The province experienced two successive droughts between 2018 and 2020 but has so far received more rain this season that it did the whole of last year.

Although some parts of the province with lighter soils have been affected by leeching and water logging, the majority of the crop, which is at late vegetative stage, is looking good.

Manicaland Agritex head Mrs Phillipa Rwambiwa said the province had 239 150 hectares under the summer crop, 35 percent of which was under the Pfumvudza programme.

“Although it is too early to conclude, our crop is looking good, even in the urban areas and it indicates that we are assured of a better season. The rainfall we have received so far exceeds what we received for the whole of last season,” she said.

She said the Pfumvudza crop was doing exceptionally well across the province where most farmers have started applying top dressing.
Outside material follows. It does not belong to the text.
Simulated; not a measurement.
{"series": "Au on Mg's site in MgO, at each charge, as a scatterer of heat", "what_changes": "the charge", "about": "These values are gathered from the members' own records, and the series may have further members that aren't given here. A pair of members is compared in the methods that have both. The methods disagree on it if two put it in opposite orders, each by more than any stated margin, and it's otherwise too close to tell if one is within that margin. Signs are counted likewise. A percentage is null where the mean size is within the margin. Agreement between methods doesn't show that they're right.", "quantities": [{"quantity": "the thermal resistivity that 1e20 defects per cm³ add at 300 K, in m K/kW", "methods_and_checks": ["Each value is from VASP's force constants in that method, our T-matrix for one defect, and phono3py's Boltzmann equation. HSE06 and PBEsol take part of their force constants from r²SCAN, so the three aren't independent. Scattering by free carriers is left out, and for dopants that give them the measured added resistivity is typically four times r²SCAN's. For other impurities r²SCAN's is typically off by a factor of 1.6, either way. Both missed our pass mark of 1.5. Defects nearly always lower the conductivity, so the tally of signs says little here."], "members": [{"member": "a charge of +1", "r²SCAN": 8.37, "HSE06": 8.4, "PBEsol": 8.39}, {"member": "a charge of −1", "r²SCAN": 8.85, "HSE06": 8.41, "PBEsol": 8.85}], "agreement": {"all methods": {"on_each_member's_sign": {"agree": 2, "disagree": 0}, "on_each_pair's_order": {"agree": 1, "disagree": 0}}, "HSE06 against r²SCAN": {"on_each_member's_sign": {"agree": 2, "disagree": 0}, "on_each_pair's_order": {"agree": 1, "disagree": 0}, "mean_difference": -0.205, "mean_absolute_difference_as_percent_of_the_mean_size": 2.7, "mean_absolute_difference_in_changes_between_members_as_percent_of_their_mean_size": 97.9}, "PBEsol against r²SCAN": {"on_each_member's_sign": {"agree": 2, "disagree": 0}, "on_each_pair's_order": {"agree": 1, "disagree": 0}, "mean_difference": 0.01, "mean_absolute_difference_as_percent_of_the_mean_size": 0.1, "mean_absolute_difference_in_changes_between_members_as_percent_of_their_mean_size": 4.2}}}, {"quantity": "the fall in the conductivity, as a mean over directions, at 300 K with 1e20 defects per cm³, in per cent", "methods_and_checks": ["Each value is from VASP's force constants in that method, our T-matrix for one defect, and phono3py's Boltzmann equation. HSE06 and PBEsol take part of their force constants from r²SCAN, so the three aren't independent. Scattering by free carriers is left out, and for dopants that give them the measured added resistivity is typically four times r²SCAN's. For other impurities r²SCAN's is typically off by a factor of 1.6, either way. Both missed our pass mark of 1.5. Defects nearly always lower the conductivity, so the tally of signs says little here."], "members": [{"member": "a charge of +1", "r²SCAN": 31.0, "HSE06": 31.5, "PBEsol": 31.3}, {"member": "a charge of −1", "r²SCAN": 32.2, "HSE06": 31.6, "PBEsol": 32.4}], "agreement": {"margin": 1.0, "all methods": {"on_each_member's_sign": {"agree": 2, "disagree": 0}, "on_each_pair's_order": {"agree": 0, "disagree": 0, "too_close_to_tell": 1}}, "HSE06 against r²SCAN": {"on_each_member's_sign": {"agree": 2, "disagree": 0}, "on_each_pair's_order": {"agree": 0, "disagree": 0, "too_close_to_tell": 1}, "mean_difference": -0.05, "mean_absolute_difference_as_percent_of_the_mean_size": 1.7, "mean_absolute_difference_in_changes_between_members_as_percent_of_their_mean_size": 91.7}, "PBEsol against r²SCAN": {"on_each_member's_sign": {"agree": 2, "disagree": 0}, "on_each_pair's_order": {"agree": 1, "disagree": 0}, "mean_difference": 0.25, "mean_absolute_difference_as_percent_of_the_mean_size": 0.8, "mean_absolute_difference_in_changes_between_members_as_percent_of_their_mean_size": 8.3}}}, {"quantity": "the guest's mean stiffness against being moved alone, as a change in per cent from that of the atom that it replaces", "methods_and_checks": ["Each value is from VASP's force constants in that method, our T-matrix for one defect, and phono3py's Boltzmann equation. HSE06 and PBEsol take part of their force constants from r²SCAN, so the three aren't independent. Scattering by free carriers is left out, and for dopants that give them the measured added resistivity is typically four times r²SCAN's. For other impurities r²SCAN's is typically off by a factor of 1.6, either way. Both missed our pass mark of 1.5."], "members": [{"member": "a charge of +1", "r²SCAN": 81.0, "HSE06": 87.0, "PBEsol": 76.0}, {"member": "a charge of −1", "r²SCAN": -43.0, "HSE06": -45.0, "PBEsol": -49.0}], "agreement": {"margin": 2.0, "all methods": {"on_each_member's_sign": {"agree": 2, "disagree": 0}, "on_each_pair's_order": {"agree": 1, "disagree": 0}}, "HSE06 against r²SCAN": {"on_each_member's_sign": {"agree": 2, "disagree": 0}, "on_each_pair's_order": {"agree": 1, "disagree": 0}, "mean_difference": 2.0, "mean_absolute_difference_as_percent_of_the_mean_size": 6.5, "mean_absolute_difference_in_changes_between_members_as_percent_of_their_mean_size": 6.5}, "PBEsol against r²SCAN": {"on_each_member's_sign": {"agree": 2, "disagree": 0}, "on_each_pair's_order": {"agree": 1, "disagree": 0}, "mean_difference": -5.5, "mean_absolute_difference_as_percent_of_the_mean_size": 8.9, "mean_absolute_difference_in_changes_between_members_as_percent_of_their_mean_size": 0.8}}}]}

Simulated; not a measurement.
{"formula": "AgVF6", "space_group": "C2/m", "property": "refractive index and optical absorption", "method": {"name": "r²SCAN by independent particles, moved to HSE06's gap, without excitons, local fields, phonons or spin–orbit coupling", "program": "dft", "known_error": "In our tests on 54 crystals with direct gaps over 1.2 eV, it missed the refractive index measured below the gap by 3% on average, while Abbe numbers were about a quarter too high, and absorption near the edge was often only half the measured."}, "notes": ["The onsets share the error of HSE06's gap. In our tests on nine compounds of Cu with an early transition metal, HSE06 was usually too wide, by 0.3 eV on average, and in two such oxides of Ag it was within 0.25.", "Coordinates of k are in the reciprocal axes of the conventional cell.", "The remaining notes are on the crystal's structure and ground state.", "r²SCAN puts Cu's and Ag's filled d levels too high, so such a compound's gap is typically 1 to 2 eV too narrow, and can close."], "caution": "Some of these results are doubtful; see the notes after them.", "values": {"refractive_index_at_long_wavelengths": 1.99, "electronic_permittivity": 3.95, "refractive_index_at_589_nm": 2.53, "refractive_index_at_589_nm_by_polarisation": {"at 20° from c": 2.31, "along b": 2.63, "at 47° from a": 2.63}, "birefringence_at_long_wavelengths": 0.13, "birefringence_at_589_nm": 0.325, "abbe_number": null, "onset_of_direct_absorption_at_1_per_μm_eV": 2.19, "onset_above_band_gap_eV": 0.02, "onset_of_direct_absorption_at_10_per_μm_eV": 2.33, "direct_absorption_at_589_nm_per_μm": 0, "efficiency_of_an_ideal_solar_cell_0.5_μm_thick_by_direct_absorption_percent": 17.0}, "structure": {"cell": {"a": 8.079, "b": 6.165, "c": 5.184, "beta": 116.81}, "sites": [["Ag", "2a", 0, 0, 0], ["V", "2d", 0, 0.5, 0.5], ["F", "4i", 0.271, 0, 0.4714], ["F", "8j", 0.0702, 0.2954, 0.7736]], "relaxed_in": "r²SCAN", "starting_structure": "a calculated one, made by putting other elements into a structure from the Materials Project or the Crystallography Open Database and relaxing it with the learned potential PET-OMat"}, "ground_state": {"method": "r²SCAN", "program": "dft", "energy_above_hull_meV_per_atom": 9, "magnetic_order": "none"}, "notes_on_the_results": {"notes": ["Every transition is moved up by 1.07 eV, which makes the least direct gap 2.17 eV, as in HSE06. That is also its band gap.", "The transition across r²SCAN's least direct gap, at the zone-boundary point k = (1, 0, −0.5), is weak: its Kane energy 2|p|²/m is 0.11 eV, as a mean over polarisations. The first transition at that point whose mean Kane energy is 1 eV or more lies 2.99 eV higher.", "Some polarisation reaches 1 per μm at 2.17 eV, and at 2.29 eV all of them do, a spread of 0.13 eV. The first polarisation lies along b and the last perpendicular to the bc plane, 90° apart.", "Up to 9 eV, the mean ε₂, smoothed, has 5 peaks, of which the lowest in energy and the most prominent are 8.0 at 2.5 eV, 4.7 at 3.2 eV, 8.2 at 5.6 eV and 3.2 at 8.7 eV.", "The mean index doesn't rise from 656 nm to 486, where it is 2.30 and 2.14, so it has no Abbe number.", "Sunlight (AM1.5G) offers 11.2 mA/cm² above the band gap of 2.17 eV, of which a film 500 nm thick on a mirror, with no reflection at its front, absorbs 9.9. With only the radiative loss of a perfect absorber with that gap, a film's efficiency would be 17.0%.", "Spin–orbit coupling, which is left out, narrows the band gap by 0.06 eV, and may move the onsets by as much.", "The remaining notes are on the crystal's structure and ground state.", "The crystal's relaxation moved far from the starting structure.", "The crystal lies 9 meV per atom above another structure of this formula, one from Alexandria in space group R-3."]}, "run_times": {"this_property": ["HSE06 single point with band energies (8 atoms, 147 k-points, bands at 8 k-points): 13 s on 16 vCPUs (AMD EPYC).", "r²SCAN single point with independent-particle optics, 2 runs (8 atoms, 144 k-points): 9 s (1 k-point for the optics, 17 empty bands) and 2.4 min (31 empty bands) on 4 vCPUs (AMD EPYC).", "Together these used 14 vCPU-minutes."]}}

Manicaland exceeded the target of 250 000 households under the climate proof agriculture programme with 278 000 households having received inputs. An additional 15 000 households in urban areas of Mutare (10 000) and Makoni (5000) also benefited.

Mrs Rwambiwa said the Pfumvudza crop in both urban and rural areas was thriving with the exception of a few areas that were affected by leeching.

“Farmers who have managed to apply organic manure in areas with lighter soils have a good crop and we are avising them to take advantage of periods when the rain ceases to apply their top dressing. We also urge them to do split application because of the incessant rains we are receiving,” said Mrs Rwambiwa.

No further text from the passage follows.